PARKER COUNTY —
A group of more than a dozen homeowners suing the Parker County Appraisal District and the cities of Aledo and Willow Park for retroactively billing them for five years of city taxes won a victory in appeals court last week, allowing their case to continue in district court.
Reversing an order by 43rd District Judge Trey Loftin nearly a year ago, a three-judge panel for the Texas Second Court of Appeals in Fort Worth found that the homeowners’ case could be heard in Parker County district court.

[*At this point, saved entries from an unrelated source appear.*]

DFT results

Ru2CoNiSi8 (space group Cm), -1% uniaxial strain along [001] by PBEsol => average DOS within approximately ±0.4 eV of the Fermi level 0.297 states/eV per atom, strain energy per atom 0.763 meV atom⁻¹, uniaxial tensile stress (negative in compression) -1.843 GPa
GaAlAsSb (space group Pmm2), -0.75% uniaxial strain along [100] by PET-OMat-S+D3(BJ) (machine-learned potential) => strain energy per atom 0.432 meV atom⁻¹, uniaxial tensile stress (negative in compression) -0.705 GPa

Calculated properties

With r²SCAN, we obtain for HfTi2Ni4As4 [Pm] a nearest-neighbour bond length d(Ni–As) of 2.32 Å, a nearest-neighbour bond length d(Ti–As) of 2.50 Å and a nearest-neighbour bond length d(Hf–As) of 2.69 Å.

Calculations on Ba2MgSbAs [Cmc21] with r²SCAN+rVV10 yield a nearest-neighbour bond length d(Mg–As) of 2.80 Å, a nearest-neighbour bond length d(Mg–Sb) of 2.87 Å, a nearest-neighbour bond length d(Ba–As) of 3.29 Å and a nearest-neighbour bond length d(Ba–Sb) of 3.36 Å.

The case has been in the court system since the homeowners filed a counterclaim against the government entities in October 2010. The City of Willow Park had filed a suit in March 2010 attempting to collect property taxes from homeowners Todd Brennan and Valerie Smith that the city claimed were delinquent.
The owners of 13 properties, 10 located in Aledo and three in Willow Park, joined the lawsuit against the City of Willow Park, the City of Aledo, the Parker County Appraisal District, the appraisal review board and Chief Appraiser Larry Hammonds.

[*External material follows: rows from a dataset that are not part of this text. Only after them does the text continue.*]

Calculated properties

| compound | space group | case | experiment | functional | remark | result |
|---|---|---|---|---|---|---|
| Mo3ReS8 (molybdenum rhenium sulfide) | Pmm2, #25 | uniaxially strained by -1.5% along [100] | - | GFN1-xTB (tight binding) | doubtful: it relaxed to a cell whose proportions differ from the given one's by over 8% | density of states N(E) averaged over approximately E$_F$ ± 0.4 eV 0.235 states/eV per atom; strain-induced change in total energy 1.366 meV/atom; uniaxial stress (+ tensile, − compressive) -1.681 GPa |
| ordered SnSe$_{1.25}$Te$_{0.75}$ | P3m1 | on the lattice of W4Se5Te3 | - | PBE+D3(BJ) | - | density of states N(E) averaged over approximately E$_F$ ± 0.4 eV 0.614 states/eV per atom |
| Li2Si2O5 | Ccc2 | +1% biaxial strain in the (001) plane | - | GLLB-SC | - | electron effective mass m* 0.60 m0 |
| TiCoSi | Pnma | - | - | LDA | - | cell volume per atom 12.4 Å³/atom |
| Sr$_2$TiNbO$_6$ | P4/mmm | - | - | GGA-PBEsol | - | cell volume per atom 12.4 Å³/atom |
| Ag$_2$Cu$_3$Al$_3$ | C2/m | at 2 GPa | - | GGA-PBEsol | - | computed energy gap 0.00 eV |
| CsInCl$_2$ | Cmcm | on the lattice of CsNaCl2 | - | LDA | - | electron effective mass m* 0.70 m0 |
| TaMoCo$_4$Ni$_2$ | Amm2 | - | - | EAM (force field) | - | isotropic shear modulus μ (Hill approximation) 46.13 GPa; VRH-averaged elastic modulus E 125.2 GPa; Hill-averaged Poisson ratio 0.357; longitudinal sound speed in the polycrystalline material 4.386 km/s; transverse wave speed c$_T$ in a polycrystalline solid 2.070 km/s; Θ$_D$ (elastic) 301.7 K |
| t-HfO$_2$ | - | +1.5% biaxial strain in the (001) plane | HfO2 (phase not stated): band gap = 6.0 eV (gate oxide) | GW (G0W0@LDA) | - | computed energy gap 6.22 eV |
| CaLa$_2$S$_4$ | I$\bar{4}$2d | -1% biaxial strain in the (001) plane | - | GGA-PBEsol | - | electron effective mass m* 0.52 m0 |
| HFeSe$_2$ | Pnnm | +2.4% biaxial strain in the (001) plane | - | PW91 | - | density of states N(E) averaged over approximately E$_F$ ± 0.2 eV 0.548 states/eV per atom; spin polarization near the Fermi level -30.41 %; maximum local spin moment 1.044 μ_B |
| Au$_3$Bi$_2$PS$_6$ | P$\bar{3}$m1 | - | - | PBE+D3(BJ) | doubtful | density of states N(E) averaged over approximately E$_F$ ± 0.4 eV 0.253 states/eV per atom |
| Pb2Hg2SeTe3 | Cm | - | - | PET-OMAD-S (machine-learned potential) | without LO-TO splitting | maximum zone-center phonon frequency (no LO-TO splitting) 169 cm-1 |
| Mn$_2$NiO$_3$ | P$\bar{3}$m1 | -1.6% uniaxial strain along [0001] | - | rigid-ion Morse (force field) | - | cell volume per atom 10.2 Å³/atom |
| ordered Rb$_{0.5}$Na$_{1.5}$O | P$\bar{3}$m1 | on the lattice of RbAg3O2 | - | PBE0 | - | computed lowest direct band-gap energy E$_{dir}$ 1.949 eV |
| rock-salt InSe | Fm-3m | - | bulk modulus = 51.2 GPa (rock-salt, high-pressure phase, equation of state extrapolated to zero pressure, powder XRD) | GGA-PBE | - | compression modulus 50 GPa |
| C | Fd-3m | - | bulk modulus = 442 GPa (diamond) | Tersoff (force field) | - | compression modulus 446 GPa |
| SnZnO2 | - | sheet | - | HSE06@PBE | doubtful | electron affinity 5.00 eV |
| Li$_7$Pb$_2$ | Cmmm | - | - | GGA-PBE | - | density of states N(E) averaged over approximately E$_F$ ± 0.4 eV 0.204 states/eV per atom |
| L10 FePd | P4/mmm | - | - | EAM (force field) | without LO-TO splitting | maximum zone-center phonon frequency (no LO-TO splitting) 243 cm-1 |
| YIn$_2$AlO$_6$ | R3 | +0.8% uniaxial strain along [0001] | - | r²SCAN | - | electron effective mass m* 0.33 m0 |
| BaSrTi2O6 | P4/mmm | -1.5% uniaxial strain along [001] | - | rigid-ion Morse (force field) | - | strain-induced change in total energy 1.382 meV/atom; uniaxial stress (+ tensile, − compressive) -2.390 GPa |
| TiO$_2$ | I4$_1$/amd | on the lattice of HfO2 | unstrained TiO2 (anatase, I41/amd): refractive index = 2.5612 (at 589.3 nm); unstrained TiO2 (rutile, P42/mnm): electronic permittivity = 7.3 (square of refractive index) | GGA-PBE | - | lowest optical phonon frequency at Γ (imaginary shown as negative) -296.1 cm-1; orientationally averaged electronic relative permittivity ε$_r$,∞ 7.210; static refractive index n(0) averaged over directions 2.685 |
| HfTi3O8 | Cm | -3.6% biaxial strain in the (001) plane | - | GGA-PBEsol | - | mean biaxial stress (tension positive) -12.18 GPa |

In 2008, the owners of the properties, all in Willow Park Village, Stone Bluff of Aledo and Fairview Addition, received bills for city taxes for 2003 to 2007.
In October 2008, the appraisal district sent bills to the property owners stating that the properties had been “omitted” from the appraisal rolls for the past five years and stating that the total for the previous years was due upon receipt.
About $300,000 in back taxes was reportedly requested from about 300 property owners in the three subdivisions and most of those bills have been paid, the Democrat was told last year.
However, the taxpayers allege the city taxes for those properties were assessed in violation of the state tax code, though attorneys for the cities and appraisal district have said the law was followed.
The cities were not valid taxing units during those years because they didn’t notify the appraisal district that their boundaries had expanded to include the three subdivisions and the cities failed to challenge the district’s records each year, the homeowners argue.
They are also alleging Hammonds improperly sent the bills two months before the appraisal review board added the records to the appraisal roll for the district.
Attorney Joshua Carden, representing the taxpayers, told the Democrat last year that other property owners in the same subdivision, owners who had since sold their property, were not being asked to pay back taxes for those years.
Carden called that a violation of equal protection laws.
The homeowners are requesting the assessment be voided and any paid back taxes be refunded.
In a July 2011 order, Loftin found that the district court had no authority to hear the case.
A request to certify the case as a class action lawsuit was not decided last year after the district court ruling.
However, the appeals court’s ruling Friday found that the district court did have jurisdiction over the issue, sent the case back to district court to proceed and ordered the appraisal district and cities pay the cost of the appeal.
Calls to attorneys Barbara Williams, representing the cities, and Judith Hargrove, representing the appraisal district, were not immediately returned Tuesday afternoon.